Counting – what's it all about? I'm sure you've heard about a trick that one should use when aggregating data using the COUNT
system function in Microsoft SQL Server; specifically, how the performance of the function can be improved using a neat trick. But can we go beyond neat...?
The tests have been done on a SQL Server 2005 (SP2) instance; you're all kindly invited to also run them on an instance/version of your own choice.
Send in the rows
Let's start with some test data. I've provided a script that will do that for you, provided you have a testing database – which I'm sure you do (yes, tempdb is just fine).
The script creates a five column table and copies data into it from the AdventureWorks database, which I assume is available on the same server instance. If any of the above is not true in your particular case, you can still adapt the script as needed.
We end up with a brand new table containing 19,972 rows of data residing in 5,197 data pages.
The plan
We'll be counting rows (what a shock):
- Query #1 – using no restrictions (i.e. counting all rows);
select count(*) from dbo.Contact
and - Query #2 – using a restriction (i.e. counting rows corresponding to specific criteria).
select count(*) from dbo.Contact where (dbo.Contact.FirstName = N'Karl')
Get on with it!
If we execute the two queries above on our heap (remember, this new table has no keys and no indexes), we get these results:
Query | Performance (on a heap) |
Result (row count) |
|
---|---|---|---|
CPU | Reads | ||
#1 | 76 | 5203 | 19972 |
#2 | 62 | 5203 | 22 |
Also take a look at the execution plans (Query #1 execution plan, Query #2 execution plan). Nothing too impressive, but understandable: without any indexes, the optimizer needs to access all the pages in order to get the actual row count. With Query #1 the optimizer has no options but to do a full table scan, and the restriction in Query #2 can't really improve the performance as it requires data to be tested in order to restrict the result set.
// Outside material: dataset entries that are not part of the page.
{"formula": "monoclinic ZrHfO4", "sg": "P2_1/m, No. 11", "case": "(010)-oriented surface, 3.6 Å thick film", "xc": "HSE06@PBE", "calculated band gap [eV]": 5.44}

ZnSnPSb in Cc by HSE06 -> calculated band-gap energy 0.87 eV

Simulation summary

According to r²SCAN+rVV10, the removal of one surface atom as SiF4(g) on F-covered Si(100) at 16.9 F atoms/nm², starting from the clean p(2×2) buckled-dimer surface (simulation cell with a 1.18 nm² cross-section parallel to the surface) (remark: not checked against measurements; a rebuilt layer, which a real surface needn't reach; an upper bound) has a ΔE_rem (minimum over sites found, any ligands supplied by the surface) of 1.78 eV.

crystal, symmetry, case, expt., theory, remark, result
CaCo2ZrO6, #155, at a pressure of 1.5 GPa, -, MACE-MPA-0 (machine-learned potential), -, average volume per atom 10.4 Å^3/atom
Fe5Si3, #193, -3.6% isotropic strain within the (0001) plane, "unstrained Fe5Si3 (D8_8 (Mn5Si3 type), P63/mcm): saturation moment per atom 0.606 μB (0 K)", r²SCAN, -, magnetization M 1.01 μB/atom
RbCaInP2, #115, -2.4% isotropic strain within the (001) plane, -, GGA-PBEsol, -, average volume per atom 32.1 Å^3/atom
TaVCN, #25, under uniaxial strain of -1.5% in the [100] direction, -, GGA-PBE, -, DOS near E_F (about ±0.2 eV) 0.670 states/eV per atom; strain energy per atom 5.324 meV per atom; applied uniaxial stress (σ > 0 for tension) -11.25 GPa
Pb2ZrSnO6, #38, -2.25% isotropic strain within the (100) plane, -, GGA-PBE, -, CBM effective mass 0.29 m_e
Cu2InScO4, #10, -, -, LDA, -, bulk modulus B_0 152 GPa
NaCl-type TiB, -, -, -, GGA-PBE, -, DOS near E_F (about ±0.2 eV) 0.613 states/eV per atom; mean carrier speed at the Fermi energy 5.687 10⁵ m/s
HfSnS2Se2, #156, +1% isotropic strain within the (0001) plane, -, LDA, -, calculated minimum direct energy gap 0.763 eV
rock-salt GaN, -, -, "GaN (hexagonal): band gap 3.4 eV (298 K, direct, approximate)", HSE06, -, calculated electronic band gap 1.87 eV
TaNb2W3, #6, -, -, LDA, -, DOS near E_F (about ±0.4 eV) 0.694 states/eV per atom
WMoS4, P-3m1, -3% biaxial strain in the (0001) plane, -, CHGNet 0.3.0+D3(BJ) (machine-learned potential), -, average volume per atom 17.0 Å^3/atom
ThRh2Si2, I4/mmm, +1.2% biaxial strain in the (100) plane, -, r²SCAN, -, average volume per atom 17.3 Å^3/atom
Li2NiTiS4, #10, under uniaxial strain of -1% in the [001] direction, -, GGA-PBEsol, -, DOS near E_F (about ±0.2 eV) 0.542 states/eV per atom; DOS spin polarization near E_F -12.38 %; largest on-site spin moment 0.322 Bohr magnetons; strain energy per atom 0.366 meV per atom; applied uniaxial stress (σ > 0 for tension) -0.475 GPa
body-centered cubic Nb, -, -, volume 18.07 Å³/atom (diffraction), GGA-PBEsol, -, average volume per atom 17.5 Å^3/atom
RbGaTe2, #194, -, -, GGA-PBEsol, without LO-TO splitting, highest-frequency Γ mode without LO–TO splitting 180 cm^-1
spinel MgSc2Se4, #227, -, "optical gap 2.3 eV (a weak edge, below a stronger one near 2.8 eV, at 295 K, from a Tauc plot of absorption, on a powder)", HSE06, -, calculated minimum direct energy gap 2.029 eV
Ni2AlFe, #123, -, -, revPBE, -, magnetization M 0.86 μB/atom
K3SbBi2O9, #123, -, -, PET-OMat-S (machine-learned potential), -, elastic modulus C44 54.64 GPa; Hill-averaged Poisson ratio 0.164; isotropic aggregate V_P 5.507 km/s; isotropic aggregate V_S 3.491 km/s; elastic-constant Debye temperature T_D 463.8 K
PbCdS2O6, Pm, +1% uniaxial strain along [001], -, GGA-PBEsol, -, strain energy per atom 0.080 meV per atom; applied uniaxial stress (σ > 0 for tension) 0.381 GPa
WN, #187, with the lattice vectors of TaN, -, LDA, -, DOS near E_F (about ±0.2 eV) 0.506 states/eV per atom; mean carrier speed at the Fermi energy 7.003 10⁵ m/s
In2AlN3, #44, under uniaxial strain of -3.6% in the [001] direction, -, GGA-PBEsol, -, strain energy per atom 5.546 meV per atom; applied uniaxial stress (σ > 0 for tension) -3.343 GPa
BaCuSeF, #129, -, -, WC, -, average volume per atom 19.9 Å^3/atom
Al3Cu, I4/mmm, -, -, GGA-PBEsol, -, DOS near E_F (about ±0.2 eV) 0.345 states/eV per atom; mean carrier speed at the Fermi energy 12.73 10⁵ m/s
Al2PAs, P-4m2, P-4m2 order with 67% unlike pairs, -, GGA-PBEsol, -, lattice parameter along the a axis 3.943 Å; c-axis lattice parameter 16.72 Å; D_calc 3.063 g/cm^3; mean nearest-neighbour distance 2.401 Å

First-principles data

LAK on r2SCAN geometries predicts that an O atom (neighbours Ga at 1.80 Å (which has 4 O), Zn at 1.88 Å (4 O), Zn at 1.96 Å (4 O); 2.3 Å from the defect) at interstitial H (charge 0; as H on metal; nearest metals Zn at 1.8 Å, Zn at 2.1 Å, Ga at 2.4 Å, Zn at 2.4 Å and Zn at 2.9 Å) in amorphous In-Ga-Zn oxide (In:Ga:Zn = 1:1:4) (remark: a learned potential made the glass; this form is never the stable one in HSE06) has a Ns↑ − Ns↓ in the atom's PAW sphere of 0.007 electrons and a p-projected spin density integrated over the atomic PAW sphere of 0.104 electrons.

PBEsol on HSE06 geometries predicts that an interstitial hydrogen atom complexed with a vacant carbon site in 4H-silicon carbide (4H polytype, charge 0, spin 1/2, on the quasi-cubic site of C, about Cs symmetry, nucleus: Si with 1 H at 1.75 Å and 3 C at 1.87 to 1.90 Å, with the most spin) (remark: the isotropic part lacks core polarization) has an A_iso(²⁹Si) of -309 MHz and a b(²⁹Si) (A∥ = a + 2b) of -39.4 MHz.

HSE predicts that an interstitial arsenic atom in α-aluminum fluoride (R-3c) (remark: the guest may have taken a host atom's site; this charge state isn't settled) has a nearest-neighbour distance dNN of As (neighbour: F), charge 0 of 1.77 Å and a nearest-neighbour distance dNN of As (neighbour: Al), charge -2 of 2.28 Å.

LAK + Boltzmann transport with a constant mean free path predicts that YPdGe (Imm2) (r2SCAN-relaxed structure, a < c < b) (remark: the same calculation in r2SCAN missed its lab check; so anisotropic that a polycrystal's value can lie far from the mean) has a low-field ordinary Hall constant at 295 K for a field applied along the a direction (positive if hole-like) of 2.04 ×10⁻¹⁰ m³/C, a normal Hall coefficient at 295 K (low field along b, negative for n-type conduction) of 6.74 ×10⁻¹⁰ m³/C, an ordinary Hall resistivity per unit field ρH/B at 295 K for weak B along c (negative for electron-like conduction) of 6.75 ×10⁻¹⁰ m³/C and an orientationally averaged weak-field ordinary Hall coefficient at 295 K of 5.18 ×10⁻¹⁰ m³/C.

Now, let's add the primary key. We'll use the ContactID
column and also make the primary key clustered (which is the default anyway, but I prefer explicit declarations):
alter table dbo.Contact add constraint pk_Contact primary key clustered ( ContactID )
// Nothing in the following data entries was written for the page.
Simulation summary

With HSE06, we obtain for DyZnPO (R-3m) (remark: 4f levels left out) a calculated band gap of 1.97 eV.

LDA run on intermetallic BaCu2Ga (space group R-3m, no. 166) finished: enthalpy of formation = -0.2 eV per atom
HSE06 run on MgZn4Se3Te2 (space group R3m, no. 160) (remark: without LO-TO splitting) finished: highest Γ-point phonon frequency = 311 cm^-1
r2SCAN run on M'-YTaO4, +1% biaxial strain in the (100) plane finished: atomic volume = 12 Å3/atom [measured: unstrained YTaO4 (P2/c): volume = 12.25 Å³/atom (diffraction)]
r2SCAN run on K3ClBr2 (space group P-3m1, no. 164) finished: atomic volume = 34 Å3/atom
PBEsol run on CaAgSb (calcium silver antimonide) (space group P63mc, no. 186) (remark: doubtful: the gap is so narrow that the bands may be crossed or inverted) finished: calculated bandgap = 0.0 eV
PBEsol run on BaLaCuSe4 (barium lanthanum copper selenide) (space group I4mm, no. 107) finished: bulk modulus K = 65 GPa
r2SCAN run on intermetallic Y2ZnIn (space group Fm-3m, no. 225), +1.5% biaxial strain in the (110) plane finished: lowest q = 0 optical phonon frequency ν_opt (minus sign if imaginary) = 98.97 cm^-1
HSE06 run on InSbO2 (space group R-3m, no. 166) finished: density of electronic states g(E) within roughly 0.2 eV on either side of the Fermi level = 0.136 states/eV per atom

Calculated properties

When rhombohedral ScCrS3 (R-3) is calculated with HSE, the theoretical max. energy gap near EF is 1.732 eV, the theoretical energy separation between the highest filled and lowest empty states is 1.732 eV and the largest atomic spin magnetic moment is 3.028 μ_B.
When a Ti_In center in wolframite-type InVO4 (P2/c) (substitution level 1/4) is calculated with GGA-PBEsol (remark: doubtful), the theoretical max. energy gap near EF is 1.857 eV.
Experimentally, ZnO (P63mc) has a band gap of 3.24 eV (powder, diffuse reflectance). When rock-salt ZnO (Fm-3m) is calculated with v2-sregTM, the theoretical max. energy gap near EF is 1.063 eV and the theoretical energy separation between the highest filled and lowest empty states is 1.063 eV.
We ran SCAN0 on HfVO4 (P2/c) (remark: doubtful) and found that its theoretical max. energy gap near EF is 3.756 eV.
We ran HSE on a Ga_In center in orthorhombic In2SnO5 (Cmcm) (substitution level 1/8) and found that its theoretical max. energy gap near EF is 3.089 eV and its theoretical energy separation between the highest filled and lowest empty states is 3.089 eV.
We ran HSE on a Sn_Sb center (next to 2 Al, 1 Ga and 1 In) in monoclinic InGaAlSb3 (Pm) (substitution level 1/12) and found that its theoretical max. energy gap near EF is 0.675 eV and its theoretical energy separation between the highest filled and lowest empty states is 0.000 eV.
We ran HSE on trigonal SrInP (P3m1) and found that its theoretical max. energy gap near EF is 0.967 eV and its theoretical energy separation between the highest filled and lowest empty states is 0.967 eV.
As measured, undoped SiC (4H, P63mc) has a band gap of 3.3 eV. When a S_C center (site 1 of 2) in 4H-SiC (substitution level 1/16) is calculated with HSE, the theoretical max. energy gap near EF is 0.890 eV and the theoretical energy separation between the highest filled and lowest empty states is 0.890 eV.
In the lab, undoped SnS2 (P-3m1) shows a band gap of 2.34 eV (indirect absorption edge at 5-300 K). When a Te_Sn center in 2H-SnS2 (substitution level 1/9) is calculated with vdW-DF-C09, the theoretical max. energy gap near EF is 1.020 eV and the theoretical energy separation between the highest filled and lowest empty states is 1.020 eV.
We ran HSE on tetragonal ordered Hf0.25Zr0.75O2 (I-42m) and found that its theoretical max. energy gap near EF is 5.823 eV and its theoretical energy separation between the highest filled and lowest empty states is 5.823 eV.
Experimentally, KTaO3 (Pm-3m) has a band gap of 3.5 eV (n-type). We ran HSE on a Ru_Ta center in cubic KTaO3 (substitution level 1/8) and found that its theoretical max. energy gap near EF is 1.998 eV, its theoretical energy separation between the highest filled and lowest empty states is 1.998 eV, its total spin moment ms of the cell is 3 μ_B and its largest atomic spin magnetic moment is 1.779 μ_B.
We ran RS-DDH on a neutral Li_i center in rhombohedral K3CuC4N4 (R3c) (24-atom simulation cell) and found that its theoretical max. energy gap near EF is 4.084 eV, its theoretical energy separation between the highest filled and lowest empty states is 2.379 eV, its total spin moment ms of the cell is 1 μ_B and its largest atomic spin magnetic moment is 0.051 μ_B.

| compound | space group | system | functional | remark | result |
|---|---|---|---|---|---|
| (11-20)-oriented CaYTeSe surface | R3m | 6.3 Å thick | r2SCAN+rVV10 | doubtful: it includes the strain energy of another functional's geometry | E_surf 0.94 J/m2 |
| MoWSi2Ge2 | Cmmm | - | optB88-vdW | - | mean density of states in a window of roughly ±0.4 eV centred on EF 0.187 states/eV per atom |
Simulation summary

| crystal | symmetry | case | measured | method | volume [Å³/atom] |
|---|---|---|---|---|---|
| monoclinic BaZrAl4Ge4 | P2/m | - | - | PET-OMAD-S (machine-learned potential) | 21 |
| rhombohedral Pt4Bi7Sb | R3 | biaxially strained by -0.8% in the (0001) plane | - | PET-OMat-S (machine-learned potential) | 26 |
| tetragonal VMoN2 | P4/mmm | - | - | GGA-PBEsol | 9 |
| zinc-blende CuCl | F-43m | - | volume 19.90 Å³/atom (diffraction) | PBE+U | 20 |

SrYPd2 in P4/mmm by r2SCAN+rVV10 -> net spin moment 0.00 Bohr magnetons per atom
barium triselenide (BaSe3) in P-421m, (101) surface plane by DFT (r2SCAN) -> ionisation energy 4.75 eV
According to DFT-LDA, H8CdCuO4Cl4 [P-1] has a highest spin moment of any atom of 0.538 μB.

Task: estimate the r²SCAN+U result for NiTi11O24 [P2].
Answer: bulk modulus 230 GPa

Task: estimate the DFT (r2SCAN) result for Mn$_{2}$ZrO$_{6}$ (manganese zirconium oxide) [#60].
Answer: shear modulus 125 GPa and Young's modulus 317 GPa

Task: estimate the r²SCAN+rVV10 result for TeSeO4 [Pca21].
Answer: shear modulus 21 GPa and Young's modulus 52 GPa

Q: What does DFT (r2SCAN) give for Mo3As [P4/nmm]?
A: The energy of formation is -0.04 eV per atom.

Task: estimate the r²SCAN+rVV10 result for Sc4C3 [Cmmm].
Answer: density 3.44 g/cm³, energy above competing phases 136 meV/atom, cohesive energy 6.24 eV/atom and states at Fermi level 0.54 per eV per atom

Q: What does derived from HSE06, and from the study of self-trapping (r²SCAN, with the carrier's self-interaction removed), with any spin-orbit correction give for RaSc$_{2}$O$_{4}$ (radium scandium oxide) [#4]?
A: The computed band gap, with any spin-orbit shift, less the depth of the self-trapped hole's level is 3.28 eV.

Q: What does hybrid DFT (HSE06) give for CaMg$_{2}$AsP [#156]?
A: The complexity factor of the holes in HSE06 is 1.1, the hole mass in HSE06, in the lightest direction is 0.32 mₑ, the hole mass in HSE06, in the heaviest direction is 0.87 mₑ, the least vertical distance from the holes' band to the next, near its edge, in HSE06 is 0.01 eV, the assured complexity factor of the holes in HSE06 is 1.1 and the assured density-of-states mass of the holes in HSE06 is 0.59 mₑ.

Q: What does DFT (r2SCAN) give for the (112) surface of TiV2Tc2 [P4/mmm]?
A: The work function is 4.18 eV.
compound; space group; system; measured; functional; remark; result
Cu2CdSiSSe3; Cm, #8; -; -; DFT (r2SCAN); -; "hole effective mass (harmonic mean over directions) 0.387 m_0; isotropic shear modulus μ (Hill approximation) 26.89 GPa; VRH Young's modulus 71.57 GPa; Voigt-Reuss-Hill Poisson ratio ν_VRH 0.331; longitudinal sound speed in the polycrystalline material 4.532 km/s"
AgAlO2; P63/mmc, #194; +4.5% shear strain between [0001] and [11-20]; -; DFT-PBEsol; doubtful: two programs disagree under PBEsol; hole effective mass (harmonic mean over directions) 4.939 m_0
LiTaS3; Pnma, #62; -; -; AM05; doubtful; hole effective mass (harmonic mean over directions) 0.608 m_0
Na2H4InO4Br; P4/nmm, #129; on the lattice of Na2H4InO4Cl; -; DFT (r2SCAN); doubtful: two programs disagree under PBEsol; hole effective mass (harmonic mean over directions) 1.331 m_0
CuNCO; Cm, #8; -; -; r2SCAN+rVV10; doubtful; hole effective mass (harmonic mean over directions) 3.539 m_0
Fr2TeCl6; Fm-3m, #225; +2.4% biaxial strain in the (110) plane, other dimensions held; -; DFT (r2SCAN); doubtful; hole effective mass (harmonic mean over directions) 2.684 m_0
Na5NpO6; C2/m, #12; +1.5% biaxial strain in the (100) plane; -; hybrid DFT (HSE06); doubtful; hole effective mass (harmonic mean over directions) 3.281 m_0
MgTiIrAl; F-43m; -; -; mBJ+SOC; -; hole effective mass (harmonic mean over directions) 0.942 m_0
SrYLuF8; C2/c, #15; -; -; DFT-PBEsol; doubtful; hole effective mass (harmonic mean over directions) 4.925 m_0
rhombohedral GeTe; -; -; hole mass = 0.3 m_e (2e+20 carriers per cm³, density-of-states); DFT-PBEsol; -; hole effective mass (harmonic mean over directions) 0.127 m_0
CdBr2; I-42d; -; -; GAM; -; hole effective mass (harmonic mean over directions) 1.234 m_0
InAl3As2P2; Pm; on the lattice of GaAl3As2P2; -; vdW-DF2; -; hole effective mass (harmonic mean over directions) 0.300 m_0
wurtzite InP; P63mc; +0.75% shear strain between [0001] and [1-100]; InP (P63mc): hole mass = 0.25 m_e (nanostructure, in the basal plane, magneto-photoluminescence up to 29 T); r2SCAN+D3(BJ); -; hole effective mass (harmonic mean over directions) 0.207 m_0
LuGaB2O6; R-3, #148; -3% biaxial strain in the (0001) plane; -; DFT-PBEsol; -; "hole effective mass (harmonic mean over directions) 1.646 m_0; elastic strain energy 22.15 meV/atom; average in-plane stress (tensile positive) -11.88 GPa"
MgIn2HfO6; R-3, #148; -; -; GLLB-SC; -; hole effective mass (harmonic mean over directions) 1.979 m_0
C7H6ClN3O4S2; P1; +1.5% biaxial strain in the (001) plane, other dimensions held; -; r2SCAN+D3(BJ)-ATM; doubtful; hole effective mass (harmonic mean over directions) 6.807 m_0
C8H6N2O2S4; P-1, #2; at 1.5 GPa; -; DFT (r2SCAN); -; hole effective mass (harmonic mean over directions) 0.616 m_0
Ba2Ag2ZnO2Se2; I4/mmm, #139; -; -; TASK; -; hole effective mass (harmonic mean over directions) 0.583 m_0
RbKS5; Cm, #8; -; -; DFT (LDA); -; hole effective mass (harmonic mean over directions) 1.458 m_0
C34H20F4O2; P-1, #2; at 3 GPa; -; PBEsol+D3(BJ); doubtful; hole effective mass (harmonic mean over directions) 1.326 m_0
Al2Se3; I41md, #109; -; -; WC; -; hole effective mass (harmonic mean over directions) 0.577 m_0
C8H2F4O4; C2/m; at 4.5 GPa; -; r2SCAN+D4; -; hole effective mass (harmonic mean over directions) 3.941 m_0
RbLaSe2; R-3m, #166; -; -; MS2; -; hole effective mass (harmonic mean over directions) 0.663 m_0
Pb2Hg2S3Te; Amm2, #38; -; -; DFT (r2SCAN); -; hole effective mass (harmonic mean over directions) 1.080 m_0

Query | Performance (clustered primary key) |
Result (row count) |
|
---|---|---|---|
CPU | Reads | ||
#1 | 34 | 5208 | 19972 |
#2 | 68 | 5208 | 22 |
Ha! The number of reads has actually increased. Note that the clustered primary key actually takes up as many pages as the data itself. On the other hand, for Query #1 the stress on the CPU has decreased, while for Query #2 it seems that the clustered primary key can't really do much – data must be read and tested, and the referenced column is not part of the primary key.
Do you think making it part of the clustered primary key might make a difference? Do you think it would make a favorable difference? I've decided on not including the latter in this test as it affects the data model, and modifying the data model (especially, changing a primary key) just to improve performance is IMO far from being good practice. If you're curious enough you can do it yourself.1
Anyway, as expected (and quite imminent as well), the execution plans are different now (Query #1 execution plan, Query #2 execution plan) compared to before.
Let's see what happens if we add an index. Let's index the column used in the restriction of Query #2 – the FirstName
column:
create nonclustered index x_Contact_FirstName on dbo.Contact ( FirstName )
Query | Performance (cl. PK + noncl. FirstName) |
Result (row count) |
|
---|---|---|---|
CPU | Reads | ||
#1 | 4 | 59 | 19972 |
#2 | 0 | 2 | 22 |
Well, well, who'd have thought...? The optimizer once again stands up to its name. Let's examine the execution plans (Query #1 execution plan, Query #2 execution plan). No longer is the use of the clustered primary key the optimal choice – the nonclustered index requires far less reading. After all, it resides on only 57 pages, and the optimizer takes full advantage of this fact – on both occasions.
Some Romans fear Asterix...
..others fear the asterisk like the plague. However, if we consider the fact that
select count(*)
simply is not in any way functionally equivalent to
select *
then this fear loses most of its substance. I will not go into any details this time of when and why not declaring columns in the SELECT
clause is poor practice.
For comparison let's execute these two queries:
- Query #4 – retrieving all rows (and all columns);
select * from dbo.Contact
and - Query #5 – retrieving a subset of rows.
select * from dbo.Contact where (dbo.Contact.FirstName = N'Karl')
The execution plans:
- Heap: Query #4 execution plan, Query #5 execution plan ;
- Clustered primary key: Query #4 execution plan, Query #5 execution plan ;
- Clustered primary key and nonclustered index on FirstName: Query #4 execution plan, Query #5 execution plan .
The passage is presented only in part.